Submitted to: Agronomy Journal
Publication Type: Peer Reviewed Journal
Publication Acceptance Date: 2/18/2003
Publication Date: 9/1/2003
Citation: SCHOMBERG, H.H., LANGDALE, G.W., FRANZLUEBBERS, A.J., LAMB, M.C. COMPARISON OF TILLAGE TYPES AND FREQUENCIES FOR COTTON ON PIEDMONT SOIL. AGRONOMY JOURNAL. 2003.
Interpretive Summary: Root restricting layers in the soil limit crop production in many areas and are predominant in soils of the Southern Piedmont of the USA. These layers can be disrupted with certain tillage tools. However, the long-term effectiveness of these tools is unknown for many soils and cropping systems. We evaluated annual and less frequent use of 2 tools that disrupt the soil profile known as in-row chisel and paratillage for their effects on cotton production. We compared these to disk tillage (use of a disk harrow to invert the top 15 cm of soil) and a reduced tillage system that controlled weeds with shallow (7.5 cm below the soil surface) application of sweep plows between rows (secondary tillage). Annual in-row chisel provided the best yield and economic return over the three years of cotton production. The impact of paratillage in the fall on root restricting layers was negligible because the tillage effect was lost during the winter and spring. Tractor compaction contributed to this reconsolidation. Average annual net returns from annual in-row chisel were $439, $383 and $287 ha-1 ($179, $154, and $113 ac-1) greater than those from annual disk tillage, paratillage, and secondary tillage, respectively.

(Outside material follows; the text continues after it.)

on 2 of MgGeP₂(110), with [001] along [1-11], in 86.0 Å² and 248 atoms; the film is strained by +2.4% and +1.0% in the plane and −0.6% along its normal", "values": {"electron_barrier_eV": 0.92, "hole_barrier_eV": 1.16, "work_of_separation_J_per_m2": 3.38, "shortest_distance_across_A": 2.11, "interface_dipole_eV": -0.77}, "standard_errors": {}, "definitions": {"electron_barrier_eV": "The substrate's conduction edge less the Fermi level.", "hole_barrier_eV": "The Fermi level less the substrate's valence edge.", "work_of_separation_J_per_m2": "The energy to part the interface into two relaxed slabs, with the film still strained.", "shortest_distance_across_A": "The shortest distance between an atom of the substrate and one of the film.", "interface_dipole_eV": "How far joining raises the film's levels against the substrate's, from where a common vacuum level puts them."}, "search": ["the learned potential PET-MAD, with D3's dispersion, relaxed 32 placings of 2 pairs of endings, and has a work of separation of 3.38 J/m² for this one", "MgGeP₂ ends, before relaxing and in one cell of its face, in MgGeP₂, MgGeP₂ at 2.2 Å", "Nb₅B₆ ends, before relaxing and in one cell of its face, in Nb, B at 0.7 Å, B at 1.8 Å, Nb at 2.5 Å"], "other_endings": ["in the same DFT with Nb₅B₆ ending in Nb, B at 0.7 Å, B at 1.7 Å, Nb at 2.6 Å, which ranks 0.20 J/m² behind: electron barrier 0.89 eV, hole barrier 1.20 eV, dipole −0.69 eV and work of separation 3.17 J/m², with a bare work function of 3.90 eV for Nb₅B₆ and B–P nearest across (its joined cell's furthest atom, of P, moved 1.44 Å; less sure, for a rearranged joined cell and the start of a reaction or of mixing)"], "bonding": "shortest distance across 2.11 Å (B–P, the film's atom first); contacts within 1.17 times their covalent radii and 0.7 Å of both atoms' shortest: B–P 3.5 per nm² at 2.11–2.21 Å, Nb–P 16.3 per nm² at 2.60–2.76 Å, Nb–Ge 7.0 per nm² at 2.65–2.78 Å, Nb–Mg 8.1 per nm² at 2.77–3.27 Å", "structure": {"cell_A": [[6.673, 0.0, 0.0], [3.221, 12.892, 0.0], [0.0, 0.0, 53.76]], "symbols": "P Mg Ge P P Mg Ge P P Mg Ge P P Mg Ge P P Mg Ge P P Mg Ge P P Mg Ge P P Mg Ge P P Mg Ge P P Mg Ge P P Mg Ge P P Mg Ge P P Mg Ge P P Mg Ge P P Mg Ge P P Mg Ge P P Mg Ge P P Mg Ge P Nb B B Nb B B Nb Nb B B Nb Nb B B Nb B B Nb Nb B B Nb Nb B B Nb B B Nb Nb B B Nb Nb B B Nb B B Nb Nb B B Nb Nb B B Nb B B Nb Nb B B Nb Nb B B Nb B B Nb Nb B B Nb Nb B B Nb B B Nb Nb B B Nb Nb B B Nb B B Nb Nb B B Nb Nb B B Nb B B Nb Nb B B Nb Nb B B Nb B B Nb Nb B B Nb Nb B B Nb B B Nb Nb B B Nb Nb B B Nb B B Nb Nb B B Nb Nb B B Nb B B Nb Nb B B Nb Nb B B Nb B B Nb Nb B B Nb Nb B B Nb B B Nb Nb B B Nb Nb B B Nb B B Nb Nb B B Nb", "substrate_atoms": 72, "positions_from_the_learned_potential_A": [[4.84, 3.84, 7.26], [5.19, 6.23, 7.94], [2.94, 3.09, 8.06], [2.57, 0.84, 7.63], [1.49, 4.1, 9.52], [5.8, 3.23, 9.57], [1.64, 6.43, 9.65], [5.57, 0.72, 9.83], [2.24, 0.7, 11.58], [2.47, 3.22, 11.72], [4.97, 6.44, 11.73], [4.86, 4.12, 11.8], [5.7, 0.9, 13.62], [1.61, 6.45, 13.74], [5.81, 3.22, 13.74], [1.35, 3.93, 13.87], [4.69, 3.93, 15.65], [4.95, 6.45, 15.78], [2.47, 3.22, 15.78], [2.36, 0.9, 15.9], [1.5, 4.13, 17.69], [5.81, 3.22, 17.81], [1.61, 6.45, 17.81], [5.55, 0.71, 17.93], [2.3, 0.65, 19.78], [2.52, 3.17, 19.76], [4.87, 6.44, 19.85], [4.83, 4.12, 19.96], [5.92, 0.89, 21.75], [7.98, 6.63, 21.99], [5.94, 3.24, 21.79], [1.39, 4.12, 21.75], [4.79, 3.6, 23.78], [0.41, 0.38, 23.9], [2.4, 3.51, 23.73], [3.59, 0.36, 24.58], [3.11, 10.29, 7.26], [3.46, 12.67, 7.94], [7.89, 9.53, 8.06], [7.52, 7.29, 7.63], [6.44, 10.55, 9.52], [4.07, 9.67, 9.57], [6.59, 12.88, 9.65], [3.84, 7.17, 9.83], [7.19, 7.14, 11.58], [7.41, 9.67, 11.72], [3.24, 12.89, 11.73], [3.13, 10.56, 11.8], [3.97, 7.35, 13.62], [6.56, 12.89, 13.74], [4.08, 9.67, 13.74], [6.3, 10.38, 13.87], [2.96, 10.38, 15.65], [3.22, 12.89, 15.78], [7.42, 9.67, 15.78], [7.31, 7.35, 15.9], [6.45, 10.57, 17.69], [4.08, 9.67, 17.81], [6.56, 12.89, 17.81], [3.82, 7.15, 17.93], [7.07, 7.19, 19.7], [7.44, 9.68, 19.83], [3.3, 12.86, 19.79], [3.13, 10.56, 20.04], [3.78, 7.41, 21.69], [6.79, 12.77, 21.91], [4.12, 9.72, 22.01], [6.38, 10.26, 22.05], [3.58, 9.98, 24.49], [4.0, 6.26, 23.82], [6.89, 9.94, 24.32], [6.87, 6.63, 24.55], [3.58, 6.73, 46.5], [5.26, 5.11, 45.82], [5.25, 6.73, 44.88], [3.6, 5.12, 43.99], [5.25, 6.73, 43.09], [5.23, 8.34, 42.14], [3.58, 6.73, 41.42], [5.26, 5.12, 39.6], [3.58, 6.73, 38.87], [3.57, 8.34, 37.82], [5.25, 6.73, 37.09], [3.59, 5.12, 35.27], [5.25, 6.73, 34.55], [5.26, 5.12, 33.59], [3.58, 6.73, 32.69], [5.24, 8.34, 31.79], [5.25, 6.73, 30.83], [3.6, 5.12, 30.13], [5.24, 6.74, 28.28], [3.6, 5.12, 27.56], [3.59, 6.69, 26.51], [5.33, 5.03, 25.86], [6.92, 6.73, 46.5], [1.92, 5.11, 45.82], [1.91, 6.73, 44.88], [6.93, 5.12, 43.99], [1.91, 6.73, 43.09], [8.57, 8.34, 42.14], [6.92, 6.73, 41.42], [1.93, 5.12, 39.6], [6.92, 6.73, 38.87], [6.9, 8.34, 37.82], [1.91, 6.73, 37.09], [6.93, 5.12, 35.27], [1.91, 6.73, 34.55], [1.93, 5.12, 33.59], [6.92, 6.73, 32.69], [8.57, 8.34, 31.79], [1.91, 6.73, 30.83], [6.93, 5.12, 30.13], [1.93, 6.74, 28.28], [6.94, 5.11, 27.6], [6.92, 6.73, 26.62], [1.9, 5.11, 25.83], [6.89, 9.95, 46.5], [8.57, 8.34, 45.82], [8.56, 9.95, 44.88], [6.9, 8.34, 43.99], [8.56, 9.95, 43.09], [8.54, 11.56, 42.14], [6.89, 9.95, 41.42], [8.57, 8.34, 39.6], [6.89, 9.95, 38.87], [6.87, 11.56, 37.82], [8.56, 9.95, 37.09], [6.9, 8.34, 35.27], [8.56, 9.95, 34.55], [8.57, 8.34, 33.59], [6.89, 9.95, 32.69], [8.54, 11.56, 31.79], [8.56, 9.95, 30.83], [6.9, 8.34, 30.12], [8.56, 9.94, 28.28], [6.91, 8.34, 27.53], [6.89, 9.95, 26.63], [8.57, 8.37, 25.72], [3.55, 9.95, 46.5], [5.23, 8.34, 45.82], [5.22, 9.95, 44.88], [3.57, 8.34, 43.99], [5.22, 9.95, 43.09], [5.2, 11.56, 42.14], [3.55, 9.95, 41.42], [5.23, 8.34, 39.6], [3.55, 9.95, 38.87], [3.54, 11.56, 37.82], [5.22, 9.95, 37.09], [3.57, 8.34, 35.27], [5.22, 9.95, 34.55], [5.24, 8.34, 33.59], [3.55, 9.95, 32.69], [5.21, 11.56, 31.79], [5.22, 9.95, 30.83], [3.57, 8.34, 30.12], [5.22, 9.94, 28.29], [3.56, 8.33, 27.52], [3.55, 9.95, 26.64], [5.25, 8.36, 25.77], [3.64, 0.28, 46.5], [8.54, 11.56, 45.82], [5.31, 0.28, 44.88], [6.87, 11.56, 43.99], [5.31, 0.28, 43.09], [5.29, 1.89, 42.14], [3.64, 0.28, 41.42], [8.54, 11.56, 39.6], [3.64, 0.28, 38.87], [3.62, 1.89, 37.82], [5.31, 0.28, 37.09], [6.87, 11.56, 35.27], [5.31, 0.28, 34.55], [8.54, 11.56, 33.59], [3.64, 0.28, 32.69], [5.29, 1.89, 31.79], [5.31, 0.28, 30.83], [6.87, 11.56, 30.12], [5.31, 0.27, 28.28], [6.87, 11.56, 27.55], [3.63, 0.29, 26.62], [8.51, 11.53, 25.76], [0.3, 0.28, 46.5], [5.2, 11.56, 45.82], [1.97, 0.28, 44.88], [3.54, 11.56, 43.99], [1.97, 0.28, 43.09], [1.96, 1.89, 42.14], [0.3, 0.28, 41.42], [5.21, 11.56, 39.6], [0.3, 0.28, 38.87], [6.96, 1.89, 37.82], [1.97, 0.28, 37.09], [3.54, 11.56, 35.27], [1.97, 0.28, 34.55], [5.21, 11.56, 33.59], [0.3, 0.28, 32.69], [1.96, 1.89, 31.79], [1.97, 0.28, 30.83], [3.54, 11.56, 30.12], [1.95, 0.27, 28.28], [3.53, 11.56, 27.53], [0.29, 0.3, 26.52], [5.23, 11.52, 25.79], [3.61, 3.5, 46.5], [5.29, 1.89, 45.82], [5.28, 3.5, 44.88], [3.62, 1.89, 43.99], [5.28, 3.5, 43.09], [5.26, 5.11, 42.14], [3.61, 3.5, 41.42], [5.29, 1.89, 39.6], [3.61, 3.5, 38.87], [3.59, 5.12, 37.82], [5.28, 3.51, 37.09], [3.62, 1.89, 35.27], [5.28, 3.5, 34.55], [5.29, 1.89, 33.59], [3.61, 3.5, 32.69], [5.26, 5.12, 31.79], [5.28, 3.5, 30.83], [3.62, 1.89, 30.13], [5.28, 3.49, 28.32], [3.63, 1.89, 27.58], [3.6, 3.5, 26.65], [5.24, 1.97, 25.77], [6.95, 3.5, 46.5], [1.95, 1.89, 45.82], [1.94, 3.5, 44.88], [6.96, 1.89, 43.99], [1.94, 3.5, 43.09], [1.93, 5.11, 42.14], [6.95, 3.5, 41.42], [1.96, 1.89, 39.6], [6.95, 3.5, 38.87], [6.93, 5.12, 37.82], [1.94, 3.51, 37.09], [6.96, 1.89, 35.27], [1.94, 3.5, 34.55], [1.96, 1.89, 33.59], [6.95, 3.5, 32.69], [1.93, 5.12, 31.79], [1.94, 3.5, 30.83], [6.96, 1.89, 30.13], [1.94, 3.5, 28.33], [6.95, 1.89, 27.55], [6.96, 3.51, 26.63], [1.97, 1.94, 25.82]], "relaxed_positions_A": [[4.84, 3.84, 7.26], [5.19, 6.23, 7.94], [2.94, 3.09, 8.06], [2.57, 0.84, 7.63], [1.49, 4.1, 9.52], [5.8, 3.23, 9.57], [1.64, 6.43, 9.65], [5.57, 0.72, 9.83], [2.24, 0.7, 11.58], [2.47, 3.22, 11.72], [4.97, 6.44, 11.73], [4.86, 4.12, 11.8], [5.7, 0.9, 13.62], [1.61, 6.45, 13.74], [5.81, 3.22, 13.74], [1.35, 3.93, 13.87], [4.69, 3.93, 15.65], [4.95, 6.45, 15.78], [2.47, 3.22, 15.78], [2.36, 0.9, 15.9], [1.5, 4.13, 17.69], [5.81, 3.22, 17.81], [1.61, 6.45, 17.81], [5.55, 0.71, 17.93], [2.29, 0.66, 19.77], [2.5, 3.18, 19.78], [4.86, 6.43, 19.85], [4.83, 4.12, 19.95], [5.88, 0.9, 21.71], [7.9, 6.67, 21.96], [5.94, 3.26, 21.79], [1.38, 4.14, 21.79], [4.79, 3.55, 23.81], [0.46, 0.56, 23.86], [2.38, 3.47, 23.76], [3.61, 0.34, 24.56], [3.11, 10.29, 7.26], [3.46, 12.67, 7.94], [7.89, 9.53, 8.06], [7.52, 7.29, 7.63], [6.44, 10.55, 9.52], [4.07, 9.67, 9.57], [6.59, 12.88, 9.65], [3.84, 7.17, 9.83], [7.19, 7.14, 11.58], [7.41, 9.67, 11.72], [3.24, 12.89, 11.73], [3.13, 10.56, 11.8], [3.97, 7.35, 13.62], [6.56, 12.89, 13.74], [4.08, 9.67, 13.74], [6.3, 10.38, 13.87], [2.96, 10.38, 15.65], [3.22, 12.89, 15.78], [7.42, 9.67, 15.78], [7.31, 7.35, 15.9], [6.45, 10.57, 17.69], [4.08, 9.67, 17.81], [6.56, 12.89, 17.81], [3.82, 7.15, 17.93], [7.05, 7.21, 19.67], [7.45, 9.69, 19.83], [3.29, 12.86, 19.79], [3.13, 10.56, 20.02], [3.74, 7.41, 21.67], [6.78, 12.76, 21.9], [4.1, 9.71, 21.99], [6.36, 10.26, 22.04], [3.6, 9.95, 24.47], [3.93, 6.2, 23.79], [6.91, 9.91, 24.29], [6.95, 6.59, 24.5], [3.6, 6.72, 46.56], [5.28, 5.11, 45.88], [5.27, 6.72, 44.93], [3.62, 5.11, 44.05], [5.27, 6.72, 43.15], [5.26, 8.33, 42.2], [3.6, 6.72, 41.48], [5.29, 5.11, 39.66], [3.6, 6.72, 38.93], [3.59, 8.33, 37.88], [5.27, 6.72, 37.15], [3.62, 5.11, 35.33], [5.27, 6.72, 34.61], [5.29, 5.11, 33.65], [3.61, 6.72, 32.75], [5.26, 8.33, 31.85], [5.27, 6.72, 30.89], [3.62, 5.11, 30.17], [5.26, 6.73, 28.33], [3.63, 5.09, 27.6], [3.61, 6.71, 26.56], [5.36, 5.06, 25.87], [6.94, 6.72, 46.56], [1.95, 5.11, 45.88], [1.93, 6.72, 44.93], [6.96, 5.11, 44.05], [1.93, 6.72, 43.15], [8.59, 8.33, 42.2], [6.94, 6.72, 41.48], [1.95, 5.11, 39.66], [6.94, 6.72, 38.93], [6.93, 8.33, 37.88], [1.93, 6.72, 37.15], [6.95, 5.11, 35.33], [1.93, 6.72, 34.61], [1.95, 5.11, 33.65], [6.94, 6.72, 32.75], [8.6, 8.33, 31.85], [1.94, 6.72, 30.89], [6.96, 5.12, 30.18], [1.96, 6.73, 28.33], [6.96, 5.1, 27.63], [6.94, 6.72, 26.65], [1.92, 5.12, 25.87], [6.91, 9.94, 46.56], [8.59, 8.33, 45.88], [8.58, 9.94, 44.93], [6.93, 8.33, 44.05], [8.58, 9.94, 43.15], [8.56, 11.55, 42.2], [6.91, 9.94, 41.48], [8.59, 8.33, 39.66], [6.91, 9.94, 38.93], [6.9, 11.55, 37.88], [8.58, 9.94, 37.15], [6.93, 8.33, 35.33], [8.58, 9.94, 34.61], [8.6, 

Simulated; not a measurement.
{"formula": "LaSeF", "space_group": "Pnma", "property": "lattice thermal conductivity", "of": {"temperature_K": 300}, "method": {"name": "the phonons' Boltzmann equation with three-phonon, four-phonon and isotope scattering, and wave-like tunnelling between branches, on forces from r²SCAN+rVV10", "program": "The DFT code, phono3py 4.13 and FourPhonon 1.3, with our own scripts for the force constants", "known_error": "In our test of r²SCAN near 300 K on 44 crystals that are bonded in three dimensions, it lay typically 13% above single crystals' measured values and 50% above polycrystals', and one in ten was off by a factor of 2."}, "notes": ["The crystal is taken as perfectly ordered, and any mixing of its elements on one kind of site, as in a solid solution, would usually lower the conductivity, and greatly if their masses differ widely.", "The conductivity is a mean over directions, for the perfect lattice as it is at 0 K, whether or not that survives to this temperature.", "The force constants were fitted to the forces in 118 randomly displaced supercells, with Born charges found by perturbation theory with r²SCAN.", "The strongest bonds set the cubic forces' share, which says little of a loosely held atom.", "The carriers' medians are weighted by the heat that each mode carries, and that of the free path needn't be the product of the other two. These medians follow whichever modes still carry the heat, so more scattering can raise them.", "The carriers' speed along a direction is only its part that way, and the figures that name no direction are of the mean.", "Branches are counted from the lowest at each wavevector.", "The phonons' mesh has 675 wavevectors, and a listed mode's share of the heat is that of all its equivalent wavevectors together. The modes nearest Γ also stand for the longer waves that the mesh misses, so their shares, and those of the lowest frequencies, depend on the mesh. The four-phonon rates are sampled at random, so the lifetime and share of a mode that is scattered mostly that way can be far off.", "Tunnelling between branches is in the conductivity, and is left out of the shares of the heat and of the medians.", "Wavevectors q are in the reciprocal axes of the conventional cell.", "The remaining notes are on the crystal's structure and ground state.", "The gap in r²SCAN+rVV10 is typically 20 to 30% too narrow, by our tests."], "caution": "Some of these results are doubtful; see the notes after them.", "structure": {"cell": {"a": 10.549, "b": 4.332, "c": 6.597}, "sites": [["La", "4c", 0.087, 0.25, 0.2321], ["Se", "4c", 0.3419, 0.25, 0.0385], ["F", "4c", 0.4538, 0.25, 0.5762]], "relaxed_in": "r²SCAN+rVV10", "starting_structure": "a guess, made by putting other elements into another crystal's structure, and relaxing or resizing it with learned potentials"}, "values": {"conductivity_W_per_m_K": 3.4, "conductivity_by_axis_W_per_m_K": {"a": 2.2, "b": 5.4, "c": 2.6}, "isotopically_pure_conductivity_W_per_m_K": 3.4, "conductivity_in_100_nm_grains_W_per_m_K": 2.5, "conductivity_by_axis_within_one_100_nm_grain_W_per_m_K": {"a": 1.6, "b": 4.0, "c": 1.7}, "frequency_below_which_heat_is_carried_in_100_nm_grains_cm-1": {"50%": 49, "90%": 146}, "percent_of_heat_by_the_lowest_three_branches_in_100_nm_grains": 54, "lattice_thermal_diffusivity_mm2_per_s": 2.2, "isochoric_heat_capacity_MJ_per_m3_K": 1.55, "heat_carriers": {"median_free_path_nm": 25, "median_speed_km_per_s": 2.0, "median_lifetime_ps": 12, "percent_of_heat_capacity_that_carries_half_the_heat": 1.8}, "heat_carriers_along_the_best_direction": {"median_speed_km_per_s": 1.8, "median_lifetime_ps": 9.0, "percent_of_heat_capacity_that_carries_half_the_heat": 1.8}, "heat_carriers_along_the_worst_direction": {"median_speed_km_per_s": 1.4, "median_lifetime_ps": 15, "percent_of_heat_capacity_that_carries_half_the_heat": 0.53}, "frequency_below_which_heat_is_carried_cm-1": {"50%": 39, "90%": 124}, "percent_of_heat_by_frequency_cm-1": {"0 to 20": 17, "20 to 40": 35, "40 to 60": 21, "60 to 80": 9, "80 to 100": 4, "100 to 120": 4, "120 to 140": 3, "140 to 160": 1, "160 to 180": 1, "180 to 200": 1, "over 200": 4}, "percent_of_heat_by_branch": {"1": 23, "2": 24, "3": 16, "4": 11, "5": 6, "6": 2, "7 to 36": 18}, "modes_that_carry_the_most_heat": [{"branch": 2, "at": "q = (1/5, 1/15, 1/9)", "equivalent_wavevectors": 8, "frequency_cm-1": 24, "speed_km_per_s": 2.7, "lifetime_ps": 45, "percent_of_heat": 2.5}, {"branch": 3, "at": "q = (0, 1/15, 0)", "equivalent_wavevectors": 2, "frequency_cm-1": 24, "speed_km_per_s": 4.6, "lifetime_ps": 43, "percent_of_heat": 1.8}, {"branch": 4, "at": "q = (1/5, 0, 1/9)", "equivalent_wavevectors": 4, "frequency_cm-1": 37, "speed_km_per_s": 4.1, "lifetime_ps": 21, "percent_of_heat": 1.5}, {"branch": 4, "at": "q = (1/5, 1/15, 1/9)", "equivalent_wavevectors": 8, "frequency_cm-1": 40, "speed_km_per_s": 3.7, "lifetime_ps": 14, "percent_of_heat": 1.4}, {"branch": 2, "at": "q = (0, 1/15, 1/9)", "equivalent_wavevectors": 4, "frequency_cm-1": 18, "speed_km_per_s": 2.3, "lifetime_ps": 65, "percent_of_heat": 1.4}, {"branch": 2, "at": "q = (0, 1/15, 0)", "equivalent_wavevectors": 2, "frequency_cm-1": 11, "speed_km_per_s": 2.2, "lifetime_ps": 140, "percent_of_heat": 1.4}, {"branch": 3, "at": "q = (0, 1/15, 1/9)", "equivalent_wavevectors": 4, "frequency_cm-1": 31, "speed_km_per_s": 4.0, "lifetime_ps": 22, "percent_of_heat": 1.4}, {"branch": 1, "at": "q = (0, 0, 1/9)", "equivalent_wavevectors": 2, "frequency_cm-1": 12, "speed_km_per_s": 2.1, "lifetime_ps": 140, "percent_of_heat": 1.4}], "heat_capacity_weighted_anharmonic_linewidth_percent_of_frequency": 3.3, "cubic_forces_at_classical_thermal_displacements_percent_of_harmonic": 19, "four_phonon_percent_of_heat_carrying_phonons_scattering": 17, "tunnelling_percent_of_conductivity": 6}, "ground_state": {"method": "r²SCAN+rVV10", "program": "dft", "energy_above_hull_meV_per_atom": 104, "magnetic_order": "none"}, "notes_on_the_results": {"notes": ["The conductivity would be 24% higher without four-phonon scattering, and 2% lower in the relaxation-time approximation.", "Our own correction for the longest sound waves, which phono3py's mesh samples poorly, gives 9% of the conductivity.", "The grains' walls are taken to scatter every phonon. The conductivity in grains includes 0.20 W/(m K) of tunnelling, which was calculated again with the walls' scattering added to the modes' widths. The values by axis within one grain include tunnelling.", "Tunnelling isn't calculated again for the mean values without four-phonon scattering and with one isotope of each element, but is held at 0.20 W/(m K).", "By the fitted force constants, the lowest optical mode at Γ is 28 cm⁻¹, moving the atoms mostly along b, with 65% of its kinetic energy on La and 27% on Se; and the lowest mode of the waves that double the cell, at q = (1/2, 0, 0), is 20 cm⁻¹, moving the atoms mostly along b, with 62% of its kinetic energy on La and 30% on Se. Under 40 cm⁻¹ the fit can be off by tens of cm⁻¹, and can hide a weak instability. A mode can be low because its atoms are heavy, so these shares needn't show which atom is held most loosely.", "A separate calculation of its harmonic spectrum, by frozen waves, found no imaginary mode at its own wavevectors.", "The remaining notes are on the crystal's structure and ground state.", "The crystal lies 104 meV per atom above another structure of this formula, one from the Materials Project in space group P6_3/mmc."]}, "run_times": {"this_property": ["Drawing of randomly displaced supercells: 1 s on 4 vCPUs (AMD EPYC).", "r²SCAN+rVV10 single point, 110 runs: from 8 s (60 atoms, 2 k-points) to 49 s (60 atoms, 6 k-points) on 16 vCPUs (Intel Xeon), summing to 34 min.", "r²SCAN+rVV10 single point, 12 runs: from 20 s (36 atoms, 3 k-points) to 31 s (36 atoms, 4 k-points) on 4 vCPUs (Intel Xeon), summing to 4.9 min.", "r²SCAN DFPT permittivity and Born charges with their ground state (12 atoms, 36 k-points, further k-points of its own for the field's response): 38 s on 16 vCPUs (Intel Xeon).", "phono3py and FourPhonon, phonon Boltzmann transport with three-phonon scattering and randomly sampled four-phonon processes, after a fit of force constants to given forces (12 atoms, 675 three-phonon q-points): 2.8 min on 16 vCPUs (AMD EPYC).", "Together these used 10 vCPU-hours."]}}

Technical Abstract: Tillage to disrupt root-restricting, consolidated soil zones can improve rooting capacity and crop production. However these operations increase production costs because of the need for more powerful tractors and greater fuel use. We evaluated the agronomic and economic consequences of annual or less frequent soil disruption operations for cotton (Gossypium hirsutum L.) production in a conservation tillage management system on a Typic Kanhapludult. Two soil disruption tillages, paratillage (PT) applied each fall, and in-row chisel (IC) were compared with a shallow secondary tillage (ST) system and conventional disk tillage (DT). The IC, PT and ST treatments were used annually or in the 3rd, 4th, and 5th years of the study. Lint yield with IC treatments was 15 to 20% greater than DT each year. In 1994, yield ranged from 0.53 to 0.84 Mg ha-1 (480 to 750 lb ac-1) with annual IC having better yields than annual ST or PT. In 1995, cotton yields ranged from 0.92 to 1.29 Mg ha-1 (830 to 1150 lb ac-1) with the top yield associated with current year IC application. In 1996, the fifth year of the study, no significant difference in yield was observed among tillages; however, two of the top five yields were IC treatments. For the three cotton years, annual IC plots had numerically greater yields than annual PT and ST. Yields for PT and ST were no better than those of DT. Average annual net returns from annual IC were $439, $383 and $287 ha-1 ($179, $154, and $113 ac-1) greater than those from annual DT, PT, and ST, respectively. In-row chisel appears to be a more economically viable production practice for heavy Piedmont soils with consolidated zones because of its lower energy requirement and greater cotton yield response compared to PT.